MySQL InnoDB turns every plain SELECT inside a SERIALIZABLE transaction into a SELECT ... LOCK IN SHARE MODE, taking shared row locks (and gap locks for range queries). This blocks any concurrent writer until the reader commits. The result: low concurrency, predictable latency, and frequent lock-wait timeouts under load. InnoDB does not need a separate "serialization failure" detection step because the locks themselves prevent the dangerous interleavings.

PostgreSQL SSI never takes read locks. Read-only transactions run at full snapshot speed. The cost is paid by the small fraction of transactions whose access patterns form dangerous cycles, and that cost is always a 40001 at commit time — never a wait, never a deadlock from reading. This makes Postgres SERIALIZABLE dramatically more scalable for read-heavy workloads, but it forces the application to handle retries.

If you are coming from MySQL and turning on SERIALIZABLE in Postgres for the first time: expect to write retry loops, expect occasional 40001 under contention, and expect performance to be better, not worse, on read-heavy workloads.

The Anomaly Matrix — What Each Isolation Level Actually Prevents

This is the single most important table to memorize for an interview, and the one most engineers get wrong because they confuse the SQL standard with what real engines actually do. Here is the truth for PostgreSQL specifically, since other engines vary.

────────────────

**What you will do**.
(a) Using the passage on SERIALIZABLE in MySQL and PostgreSQL, decide whether each statement agrees with it. Reply yes or no for each and quote the deciding words exactly. (i) In MySQL InnoDB, a plain SELECT inside a SERIALIZABLE transaction leaves concurrent writers free to proceed before the reader commits. (ii) PostgreSQL SSI takes no read locks. (iii) Someone moving from MySQL who turns on SERIALIZABLE in Postgres for the first time should expect to write retry loops.
(b) According to the passage on SERIALIZABLE in MySQL and PostgreSQL, at what speed do read-only transactions run under PostgreSQL SSI?

**Given material**.

────────────────

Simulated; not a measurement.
{"formula": "Ba2CdWO6", "space_group": "C2/m", "property": "dielectric response", "method": {"name": "r²SCAN perturbation theory, at 0 K", "program": "dft", "known_error": "In our tests against measurements, in r²SCAN, electronic permittivities under 5, in transition metals' compounds, were typically 10% off (4 crystals), and static ones from 20 to 40 were 16% off (20, mostly measured at room temperature)."}, "notes": ["The indices and the reflectance, at normal incidence, hold well below the gap and above the vibrations, and the polarisability is by Clausius and Mossotti's relation. A single permittivity is a mean over directions, and the single index and the reflectance follow from the mean electronic permittivity. The principal indices are listed lowest first, and the birefringence is their spread.", "Tensors have x along a and y in the plane of a and b, and a Born tensor is that of the atom at its site's listed position, with a row for each direction of the field. An element's sites are numbered in the structure's order.", "The listed frequencies are harmonic, at Γ and transverse, with each degenerate set given once. Stability away from Γ wasn't calculated.", "The values leave out spin–orbit coupling.", "The remaining notes are on the crystal's structure and ground state.", "In a wide-gap oxide of Ti, V, Nb, Ta, Mo or W, the gap in r²SCAN is typically 0 to 15% below the measured edge of absorption, by our tests.", "With spin–orbit coupling a gap in r²SCAN is usually too narrow, so it needn't be nearer the real one than the gap without."], "caution": "Some of these results are doubtful; see the notes after them.", "values": {"static_permittivity": 27.6, "electronic_permittivity": 4.45, "ionic_permittivity": 23.2, "refractive_index": 2.11, "principal_refractive_indices": [2.108, 2.109, 2.115], "birefringence": 0.008, "reflectance_below_the_gap": 0.127, "electronic_polarisability_Å3_per_formula_unit": 18.7, "static_permittivity_tensor": [[27.5, 0, 1.2], [0, 29.8, 0], [1.2, 0, 25.6]], "electronic_permittivity_tensor": [[4.46, 0, -0.01], [0, 4.44, 0], [-0.01, 0, 4.47]], "born_charges_e": [{"site": "Ba", "mean": 2.78, "tensor": [[2.77, 0, 0.02], [0, 2.77, 0], [-0.09, 0, 2.79]]}, {"site": "Cd", "mean": 3.06, "tensor": [[3.05, 0, -0.14], [0, 3.03, 0], [0.13, 0, 3.08]]}, {"site": "W", "mean": 7.28, "tensor": [[7.3, 0, -0.07], [0, 7.25, 0], [0.08, 0, 7.28]]}, {"site": "O1", "mean": -2.65, "tensor": [[-3.18, 0, -1.19], [0, -1.81, 0], [-1.21, 0, -2.96]]}, {"site": "O2", "mean": -2.65, "tensor": [[-2.39, 0.81, 0.64], [0.83, -3.05, -0.89], [0.6, -0.89, -2.51]]}], "infrared_active_frequencies_cm-1": [102, 104, 111, 156, 159, 163, 202, 213, 231, 281, 284, 288, 584, 586, 590], "permittivity_that_each_adds": [3.92, 3.35, 2.23, 2.32, 2.32, 2.31, 0.0, 0.0, 0.0, 1.69, 1.71, 1.82, 0.5, 0.5, 0.48], "other_optical_frequencies_cm-1": [19, 33, 98, 102, 102, 115, 402, 406, 410, 569, 569, 831], "highest_polar_longitudinal_frequency_cm-1": 722}, "measured": ["Measured on Ba2CdWO6 (Fm-3m): highest zone-centre phonon 845 cm⁻¹ (powder, Raman)."], "structure": {"cell": {"a": 10.231, "b": 5.904, "c": 5.933, "beta": 125.37}, "sites": [["Ba", "4i", 0.25, 0, 0.7492], ["Cd", "2a", 0, 0, 0], ["W", "2d", 0, 0.5, 0.5], ["O", "4i", 0.2711, 0, 0.2352], ["O", "8j", 0.0184, 0.2701, 0.2903]], "relaxed_in": "r²SCAN", "starting_structure": "a calculated one, made by putting other elements into a structure from the Materials Project or the Crystallography Open Database and relaxing it with the learned potential PET-OMat"}, "ground_state": {"method": "r²SCAN", "program": "dft", "energy_above_hull_meV_per_atom": 0, "magnetic_order": "none"}, "notes_on_the_results": {"notes": ["Of the 23.2 that the ions add to the mean permittivity, 3.92 comes from the vibration at 102 cm⁻¹ (kinetic energy 57% Ba, 19% O and 18% W), 3.35 from that at 104 cm⁻¹ (58% Ba, 18% W and 17% O) and 2.32 from that at 156 cm⁻¹ (70% Cd and 24% O). The polar vibrations' mean frequency, weighted by what each adds and taken over inverse squares, is 138 cm⁻¹.", "The lowest optical vibration's kinetic energy is 99% O, and the highest one's 100% O.", "The lowest frequency is too near zero to tell whether the crystal would distort, since for such a vibration a real one under 20 cm⁻¹ can't be told from an imaginary one.", "The structure's symmetry forbids piezoelectricity."]}, "run_times": {"this_property": ["r²SCAN DFPT Γ-point phonons, permittivity and Born charges with their ground state (10 atoms, 4×4×4 k-mesh, 4×4×4 k-mesh for the field's response in a reduced basis): 6.0 min on 16 vCPUs (AMD EPYC)."]}}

────────────────

**Exercise results**.
(a)
(i) No: "This blocks any concurrent writer until the reader commits."
(ii) Yes: "PostgreSQL SSI never takes read locks."
(iii) Yes: "expect to write retry loops"

(b) Full snapshot speed.